Special Report

The States With the Strongest and Weakest Unions

7. Arizona
> Pct. of workers in unions:
5.2%
> Union workers: 137,173 (25th lowest)
> 10-yr. change in union membership: -5.2% (21st lowest)
> Unemployment rate: 5.5% (11th highest)

In Arizona, labor union participation declined by a net 5.2% across the public and private sectors between 2005 and 2015. During that 10 year period, however, union membership fluctuated from historic highs to lows. In 2007 and 2008, participation in organized labor averaged 8.8% of the workforce, more than in any other year in state history. By 2013, only 5.0% of wage and salaried workers in the state were union members, the smallest share in state history. Today, the 137,173 union members in Arizona represent 5.2% of the total workforce. Laws in Arizona make it especially difficult for workers to organize.

6. Arkansas
> Pct. of workers in unions:
5.1%
> Union workers: 58,542 (11th lowest)
> 10-yr. change in union membership: 7.5% (16th highest)
> Unemployment rate: 4.2% (18th lowest)

Across the United States, labor union participation fell by 5.7% over the past decade.
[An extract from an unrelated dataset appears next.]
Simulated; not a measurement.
{"formula": "BaSrCdAsP", "space_group": "Cmc2_1", "property": "band gap under pressure", "method": {"name": "r²SCAN+rVV10, from cells of slightly less and more volume with the shape and atoms relaxed, at 0 K", "program": "dft", "known_error": "In our tests of r²SCAN on nine mostly stiff crystals without moments, the gap's dE/d ln V was on average 1.0 eV from the measured one and its dE/dP 7 meV per GPa, though a soft crystal's error per GPa can be many times that."}, "caution": "The crystal's structure or ground state is in some doubt; see the notes after the results.", "structure": {"cell": {"a": 4.463, "b": 17.225, "c": 7.605}, "sites": [["Ba", "4a", 0, 0.2066, 0], ["Sr", "4a", 0, 0.0335, 0.3388], ["Cd", "4a", 0, 0.4059, 0.1795], ["As", "4a", 0, 0.4394, 0.5451], ["P", "4a", 0, 0.1667, 0.5907]], "relaxed_in": "r²SCAN+rVV10", "starting_structure": "a calculated one from the Open Quantum Materials Database"}, "values": {"gap_slope_with_pressure_meV_per_GPa": 59.2, "gap_slope_with_log_volume_eV": -2.61, "least_direct_gap_slope_with_log_volume_eV": -2.61, "hydrostatic_bulk_modulus_GPa": 44.2}, "ground_state": {"method": "r²SCAN+rVV10", "program": "dft", "energy_above_hull_meV_per_atom": 0, "band_gap_eV": 1.06, "magnetic_order": "none"}, "notes_on_the_results": {"notes": ["With 2% less and more volume (steps of 0.02 in ln V), and the shape and atoms relaxed, the pressure changes by +0.92 and −0.85 GPa, which is a bulk modulus of 44.2 GPa. Each 1% of volume changes a by 0.22%, b by 0.26% and c by 0.52%.", "The r²SCAN+rVV10 gap changes by +51 meV when squeezed and by −54 meV when stretched, so dE/d ln V is −2.61 eV and dE/dP is 59.2 meV per GPa.", "The gap stays direct, so the least direct gap has nearly the same slope.", "The remaining notes are on the crystal's structure and ground state.", "At its size, the gap in r²SCAN+rVV10 is typically 20 to 40% too narrow, by our tests, and can be under half the real one."]}, "run_times": {"this_property": ["r²SCAN+rVV10 relaxation in a fixed cell, 6 runs (10 atoms, 160 k-points): from 6 s (1 step) to 30 s (4 steps) on 16 vCPUs, summing to 87 s.", "r²SCAN+rVV10 single point with band energies, 3 runs (10 atoms, 45 k-points, bands at 30 k-points): 10 s each on 4 vCPUs (AMD EPYC), summing to 30 s.", "Together these used 25 vCPU-minutes."]}}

Over the same time period, participation in organized labor in Arkansas rose by 7.5%. Despite increasing numbers, a much smaller share of Arkansas’ workforce is unionized than is typical across the country. Only 5.1% of wage earners in Arkansas are part of a labor union, less than half the national participation rate of 11.1%. Arkansas is a right-to-work law state, meaning it is illegal for employment status at a particular company or agency to hinge on union membership.

5. Texas
> Pct. of workers in unions:
4.5%
> Union workers: 502,767 (9th highest)
> 10-yr. change in union membership: -0.7% (23rd highest)
> Unemployment rate: 4.4% (20th lowest)

Texas is home to more than half a million union members, more than the vast majority of other states. However, because Texas is one of the most populous states, union workers only comprise 4.5% of the workforce, a smaller share than in only a handful of other states. As is the case across the country, labor union membership is waning in Texas’ private sector. Among private companies, union membership dropped from 247,037 in 2005 to 240,757 as of 2015. Over the same time period, labor union participation among public sector employees went up by nearly 3,000 workers. Combined, this amounted to a 0.7% net loss of union workers in the state from 2005 to 2015.

4. Georgia
> Pct. of workers in unions:
4.0%
> Union workers: 161,720 (24th highest)
> 10-yr. change in union membership: -14.9% (12th lowest)
> Unemployment rate: 5.4% (16th highest)

Overall, unions have taken a big hit in Georgia over the past 10 years. Across both public and private sector industries, the number of unionized workers in the Peach State fell by 14.9% from 2005 to 2015, one of the most precipitous drops in the country. Today, only 4.0% of Georgia’s workforce is in a union, a considerably smaller share than the corresponding 11.1% share of the national workforce. Recently, however, a bright spot for unions has emerged in the state. In 2008, legislators in Georgia created tax incentives to boost the film industry. The laws have been successful and many of the new jobs created by the burgeoning television and film industry are protected by unions.